What kind of trade-secrets might source code contain? Most code is very dull, and for some programs the only trade-secret is that if you put in the implementation effort, the obvious way of doing things works, i.e., the secret sauce promoted by the marketing department is all smoke and mirrors (I have had senior management, who have probably never seen the code, tell me about the wondrous properties of their code, which I had seen and knew that nothing special was present).
Comments may detail embarrassing facts, aka trade-secrets. Sometimes the code interfaces to a proprietary interface format that the company wants to keep secret, or uses some formula that required a lot of R&D (management gets very upset when told that ‘secret’ formula can be reverse engineered from the executable code).
Why does a legal team want access to source code?
If the purpose is to check specific functionality, then reading the source code is probably the fastest technique. For instance, checking whether a particular set of input values can cause a specific behavior to occur, or tracing through the logic to understand the circumstances under which a particular behavior occurs, or in software patent litigation checking what algorithms or formula are being used (this is where trade-secret claims appear to be valid).
If the purpose is a fishing expedition looking for possible incorrect behaviors, having the source code is probably not that useful. The quantity of source contained in modern applications can be huge, e.g., tens to hundreds of thousands of lines.

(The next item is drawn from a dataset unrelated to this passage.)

0.5, 0.1692], ["Ga", 0.0, 0.8333, 0.1692], ["Ga", 1.0, 0.3333, 0.1692], ["N", 0.0, 0.5, 0.1831], ["N", 0.1667, 0.8333, 0.1831], ["N", 0.0, 0.0, 0.1831], ["N", 0.1667, 0.3333, 0.1831], ["N", 0.3333, 0.6667, 0.1831], ["N", 0.3333, 0.1667, 0.1831], ["N", 0.5, 0.5, 0.1831], ["N", 0.6667, 0.8333, 0.1831], ["N", 0.5, 0.0, 0.1831], ["N", 0.6667, 0.3333, 0.1831], ["N", 0.8333, 0.6667, 0.1831], ["N", 0.8333, 0.1667, 0.1831], ["Ga", 0.0, 0.5, 0.2256], ["Ga", 0.1667, 0.8333, 0.2256], ["Ga", 0.0, 0.0, 0.2256], ["Ga", 0.1667, 0.3333, 0.2256], ["Ga", 0.3333, 0.6667, 0.2256], ["Ga", 0.3333, 0.1667, 0.2256], ["Ga", 0.5, 0.5, 0.2256], ["Ga", 0.6667, 0.8333, 0.2256], ["Ga", 0.5, 0.0, 0.2256], ["Ga", 0.6667, 0.3333, 0.2256], ["Ga", 0.8333, 0.6667, 0.2256], ["Ga", 0.8333, 0.1667, 0.2256], ["N", 0.1667, 0.6667, 0.2395], ["N", 0.3333, 1.0, 0.2395], ["N", 0.1667, 0.1667, 0.2395], ["N", 0.3333, 0.5, 0.2395], ["N", 0.5, 0.8333, 0.2395], ["N", 0.5, 0.3333, 0.2395], ["N", 0.6667, 0.6667, 0.2395], ["N", 0.8333, 1.0, 0.2395], ["N", 0.6667, 0.1667, 0.2395], ["N", 0.8333, 0.5, 0.2395], ["N", 0.0, 0.8333, 0.2395], ["N", 1.0, 0.3333, 0.2395], ["H", 0.3333, 1.0, 0.2616], ["H", 0.1667, 0.1667, 0.2616], ["H", 0.3333, 0.5, 0.2616], ["H", 0.5, 0.8333, 0.2616], ["H", 0.6667, 0.6667, 0.2616], ["H", 0.6667, 0.1667, 0.2616], ["H", 0.8333, 0.5, 0.2616], ["H", 0.0, 0.8333, 0.2616], ["H", 1.0, 0.3333, 0.2616], ["O", 0.4195, 0.8932, 0.8361], ["N", 0.5873, 0.4716, 0.7929], ["Ho", 0.2614, 0.7982, 0.8676], ["Ho", 0.3748, 0.3702, 0.6787], ["O", 0.2161, 0.0083, 0.7119], ["Ho", 0.9215, 0.4744, 0.8712], ["O", 0.7043, 0.3652, 0.9572], ["Zr", 0.7421, 0.0686, 0.8033], ["O", 0.9073, 0.9352, 0.6463], ["O", 0.7323, 0.2749, 0.8905], ["Zr", 0.711, 0.3701, 0.6878], ["Ho", 0.6908, 0.3638, 0.8134], ["O", 0.2533, 0.1423, 0.7927], ["O", 0.8625, 0.1963, 0.6496], ["O", 0.9959, 0.312, 0.8969], ["O", 0.3651, 0.7056, 0.8956], ["O", 0.6203, 0.8178, 0.6527], ["O", 0.6592, 0.3153, 0.6486], ["O", 0.0423, 0.0374, 0.7544], ["Ho", 0.7351, 0.5691, 0.9336], ["O", 0.9429, 0.8069, 0.6957], ["N", 0.4778, 0.2412, 0.8382], ["O", 0.8272, 0.249, 0.8335], ["O", 0.9439, 0.1733, 0.7874], ["O", 0.837, 0.1233, 0.9613], ["Ho", 0.363, 0.699, 0.8083], ["O", 0.2468, 0.8024, 0.7881], ["Ho", 0.5885, 0.4762, 0.7455], ["Ho", 0.0297, 0.0433, 0.8072], ["Ho", 0.3774, 0.3622, 0.8157], ["O", 0.0088, 0.4682, 0.9558], ["O", 0.3566, 0.6887, 0.9573], ["O", 0.8507, 0.6343, 0.6475], ["Ho", 0.8333, 0.9479, 0.9329], ["O", 0.9149, 0.8114, 0.7937], ["O", 0.5963, 0.8377, 0.7919], ["O", 0.034, 0.6937, 0.7432], ["Ho", 0.0471, 0.6962, 0.6737], ["Ho", 0.5117, 0.2248, 0.8839], ["O", 0.6919, 0.0023, 0.9099], ["O", 0.4473, 0.58, 0.8337], ["Zr", 0.2713, 0.4769, 0.7425], ["Ho", 0.606, 0.1473, 0.7416], ["O", 0.641, 0.5075, 0.6964], ["Ho", 0.9018, 0.7913, 0.8747], ["Ho", 0.0547, 0.3805, 0.8143], ["O", 0.1841, 0.3133, 0.6496], ["N", 0.3152, 0.4317, 0.9028], ["Ho", 0.8254, 0.2826, 0.9357], ["Zr", 0.9412, 0.4852, 0.7428], ["Ho", 0.5137, 0.6111, 0.8807], ["Ho", 0.1534, 0.2315, 0.8844], ["Zr", 0.2567, 0.1365, 0.7467], ["Zr", 0.3877, 0.3613, 0.9353], ["Ho", 0.4827, 0.8687, 0.9268], ["Ho", 0.3675, 0.6924, 0.6688], ["Ho", 0.7053, 0.0269, 0.676], ["O", 0.5635, 0.4309, 0.9051], ["Ho", 0.0826, 0.0302, 0.6741], ["N", 0.1612, 0.5762, 0.6444], ["Ho", 0.3723, 0.0223, 0.6774], ["O", 0.0614, 0.3931, 0.7364], ["O", 0.9404, 0.4694, 0.7862], ["O", 0.7103, 0.7069, 0.8544], ["O", 0.732, 0.3913, 0.7417], ["O", 0.1547, 0.8712, 0.9603], ["O", 0.9307, 0.4855, 0.6949], ["O", 0.3228, 0.1702, 0.6538], ["O", 0.4693, 0.0108, 0.9592], ["O", 0.1008, 0.8574, 0.847], ["O", 0.7874, 0.2109, 0.7083], ["Ho", 0.82, 0.1208, 0.8732], ["O", 0.3834, 0.0545, 0.7572], ["O", 0.9604, 0.0193, 0.8931], ["O", 0.9138, 0.6259, 0.9007], ["O", 0.2947, 0.5126, 0.6973], ["O", 0.5157, 0.9357, 0.7187], ["O", 0.2496, 0.4654, 0.7874], ["O", 0.5246, 0.2115, 0.7033], ["O", 0.5408, 0.5125, 0.9613], ["O", 0.4938, 0.5398, 0.6501], ["O", 0.3521, 0.1929, 0.9637], ["O", 0.3019, 0.1696, 0.9088], ["Zr", 0.307, 0.0244, 0.9398], ["O", 0.5056, 0.9791, 0.6507], ["Ho", 0.9178, 0.8172, 0.7423], ["Ho", 0.2822, 0.8327, 0.7405], ["N", 0.837, 0.8289, 0.9732], ["O", 0.2204, 0.3635, 0.9586], ["O", 0.8229, 0.9954, 0.8332], ["O", 0.1674, 0.8893, 0.6483], ["O", 0.3884, 0.691, 0.7496], ["Ho", 0.6816, 0.6946, 0.809], ["Ho", 0.7408, 0.7188, 0.6708], ["Ho", 0.0307, 0.6908, 0.8103], ["O", 0.7216, 0.0425, 0.7583], ["O", 0.1397, 0.2458, 0.8373], ["O", 0.3783, 0.9721, 0.903], ["O", 0.7154, 0.7392, 0.9125], ["N", 0.3542, 0.3477, 0.7363], ["N", 0.1298, 0.5881, 0.8407], ["Ho", 0.9288, 0.1472, 0.7364], ["O", 0.2606, 0.7807, 0.6934], ["Zr", 0.606, 0.8411, 0.7446], ["O", 0.7674, 0.9215, 0.7127], ["Ho", 0.2039, 0.5165, 0.9291], ["Ho", 0.3862, 0.0416, 0.8084], ["Ho", 0.0465, 0.3566, 0.6761], ["O", 0.6098, 0.1482, 0.7928], ["O", 0.8417, 0.5494, 0.8377], ["O", 0.684, 0.7047, 0.7496], ["O", 0.0702, 0.1892, 0.7002]]}, "structure_after_r2scan": {"lattice_angstrom": [[9.567, 5.524, 0.0], [-9.567, 5.524, 0.0], [0.0, 0.0, 46.049]], "sites_fractional": [["Ga", 0.0172, 0.5106, 0.6104], ["Ga", 0.1645, 0.8452, 0.6091], ["Ga", 0.9774, 0.9871, 0.6089], ["Ga", 0.1665, 0.3292, 0.6102], ["Ga", 0.3045, 0.6528, 0.607], ["Ga", 0.328, 0.1677, 0.6123], ["Ga", 0.4979, 0.5057, 0.6107], ["Ga", 0.6559, 0.8303, 0.6118], ["Ga", 0.4992, 0.9969, 0.6105], ["Ga", 0.6652, 0.3317, 0.6093], ["Ga", 0.8368, 0.6605, 0.6082], ["Ga", 0.8358, 0.1733, 0.61], ["N", 0.1602, 0.6805, 0.592], ["N", 0.3373, 0.0073, 0.5968], ["N", 0.1566, 0.1564, 0.5968], ["N", 0.3289, 0.4982, 0.5951], ["N", 0.4862, 0.823, 0.5969], ["N", 0.4958, 0.3355, 0.5972], ["N", 0.6688, 0.6692, 0.597], ["N", 0.8184, 0.9989, 0.5953], ["N", 0.6641, 0.1638, 0.596], ["N", 0.8375, 0.4936, 0.5957], ["N", 0.9949, 0.8324, 0.5943], ["N", 0.0041, 0.3371, 0.5958], ["Ga", 0.1654, 0.6684, 0.5513], ["Ga", 0.3342, 0.0013, 0.5537], ["Ga", 0.1655, 0.1649, 0.5538], ["Ga", 0.3329, 0.4993, 0.5529], ["Ga", 0.4984, 0.8321, 0.5536], ["Ga", 0.4989, 0.3333, 0.554], ["Ga", 0.6671, 0.6676, 0.5538], ["Ga", 0.8309, 0.9999, 0.5531], ["Ga", 0.6666, 0.1661, 0.5535], ["Ga", 0.8347, 0.4989, 0.5532], ["Ga", 0.9999, 0.8333, 0.5526], ["Ga", 0.0007, 0.334, 0.5533], ["N", 0.0, 0.5, 0.539], ["N", 0.1667, 0.8333, 0.539], ["N", 0.0, 0.0, 0.539], ["N", 0.1667, 0.3333, 0.539], ["N", 0.3333, 0.6667, 0.539], ["N", 0.3333, 0.1667, 0.539], ["N", 0.5, 0.5, 0.539], ["N", 0.6667, 0.8333, 0.539], ["N", 0.5, 0.0, 0.539], ["N", 0.6667, 0.3333, 0.539], ["N", 0.8333, 0.6667, 0.539], ["N", 0.8333, 0.1667, 0.539], ["Ga", 0.0, 0.5, 0.4965], ["Ga", 0.1667, 0.8333, 0.4965], ["Ga", 0.0, 0.0, 0.4965], ["Ga", 0.1667, 0.3333, 0.4965], ["Ga", 0.3333, 0.6667, 0.4965], ["Ga", 0.3333, 0.1667, 0.4965], ["Ga", 0.5, 0.5, 0.4965], ["Ga", 0.6667, 0.8333, 0.4965], ["Ga", 0.5, 0.0, 0.4965], ["Ga", 0.6667, 0.3333, 0.4965], ["Ga", 0.8333, 0.6667, 0.4965], ["Ga", 0.8333, 0.1667, 0.4965], ["N", 0.1667, 0.6667, 0.4826], ["N", 0.3333, 1.0, 0.4826], ["N", 0.1667, 0.1667, 0.4826], ["N", 0.3333, 0.5, 0.4826], ["N", 0.5, 0.8333, 0.4826], ["N", 0.5, 0.3333, 0.4826], ["N", 0.6667, 0.6667, 0.4826], ["N", 0.8333, 1.0, 0.4826], ["N", 0.6667, 0.1667, 0.4826], ["N", 0.8333, 0.5, 0.4826], ["N", 0.0, 0.8333, 0.4826], ["N", 1.0, 0.3333, 0.4826], ["Ga", 0.1667, 0.6667, 0.4401], ["Ga", 0.3333, 1.0, 0.4401], ["Ga", 0.1667, 0.1667, 0.4401], ["Ga", 0.3333, 0.5, 0.4401], ["Ga", 0.5, 0.8333, 0.4401], ["Ga", 0.5, 0.3333, 0.4401], ["Ga", 0.6667, 0.6667, 0.4401], ["Ga", 0.8333, 1.0, 0.4401], ["Ga", 0.6667, 0.1667, 0.4401], ["Ga", 0.8333, 0.5, 0.4401], ["Ga", 0.0, 0.8333, 0.4401], ["Ga", 1.0, 0.3333, 0.4401], ["N", 0.0, 0.5, 0.4262], ["N", 0.1667, 0.8333, 0.4262], ["N", 0.0, 0.0, 0.4262], ["N", 0.1667, 0.3333, 0.4262], ["N", 0.3333, 0.6667, 0.4262], ["N", 0.3333, 0.1667, 0.4262], ["N", 0.5, 0.5, 0.4262], ["N", 0.6667, 0.8333, 0.4262], ["N", 0.5, 0.0, 0.4262], ["N", 0.6667, 0.3333, 0.4262], ["N", 0.8333, 0.6667, 0.4262], ["N", 0.8333, 0.1667, 0.4262], ["Ga", 0.0, 0.5, 0.3837], ["Ga", 0.1667, 0.8333, 0.3837], ["Ga", 0.0, 0.0, 0.3837], ["Ga", 0.1667, 0.3333, 0.3837], ["Ga", 0.3333, 0.6667, 0.3837], ["Ga", 0.3333, 0.1667, 0.3837], ["Ga", 0.5, 0.5, 0.3837], ["Ga", 0.6667, 0.8333, 0.3837], ["Ga", 0.5, 0.0, 0.3837], ["Ga", 0.6667, 0.3333, 0.3837], ["Ga", 0.8333, 0.6667, 0.3837], ["Ga", 0.8333, 0.1667, 0.3837], ["N", 0.1667, 0.6667, 0.3698], ["N", 0.3333, 1.0, 0.3698], ["N", 0.1667, 0.1667, 0.3698], ["N", 0.3333, 0.5, 0.3698], ["N", 0.5, 0.8333, 0.3698], ["N", 0.5, 0.3333, 0.3698], ["N", 0.6667, 0.6667, 0.3698], ["N", 0.8333, 1.0, 0.3698], ["N", 0.6667, 0.1667, 0.3698], ["N", 0.8333, 0.5, 0.3698], ["N", 0.0, 0.8333, 0.3698], ["N", 1.0, 0.3333, 0.3698], ["H", 0.3333, 1.0, 0.3476], ["H", 0.1667, 0.1667, 0.3476], ["H", 0.3333, 0.5, 0.3476], ["H", 0.5, 0.8333, 0.3476], ["H", 0.6667, 0.6667, 0.3476], ["H", 0.6667,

In ancient times (i.e., the 1970s and 1980s) programs were short (because most computers had tiny amounts of memory, compared to post-2000), and it was practical to read the source to understand a program. Customer demand for more features, and the fact that greater storage capacity removed the need to spend time reducing code size, means that source code ballooned. The following plot shows the lines of code contained in the collected algorithms of the Transactions on Mathematical Software, the red line is a fitted regression model of the form: (code+data):
How, by reading the source code, does anybody find mistakes in a 10+ thousand line program? If the program only occasionally misbehaves, finding a coding mistake by reading the source is likely to be very very time-consuming, i.e, months. Work it out yourself: 10K lines of code is around 200 pages. How long would it take you to remember all the details and their interdependencies of a detailed 200-page technical discussion well enough to spot an inconsistency likely to cause a fault experience? And, yes, the source may very well be provided as a printout, or as a pdf on a protected memory stick.
From my limited reading of accounts of software discovery, the time available to study the code may be just days or maybe a week or two.
Reading large quantities of code, to discover possible coding mistakes, are an inefficient use of human time resources. Some form of analysis tool might help. Static analysis tools are one option; these cost money and might not be available for the language or dialect in which the source is written (there are some good tools for C because it has been around so long and is widely used).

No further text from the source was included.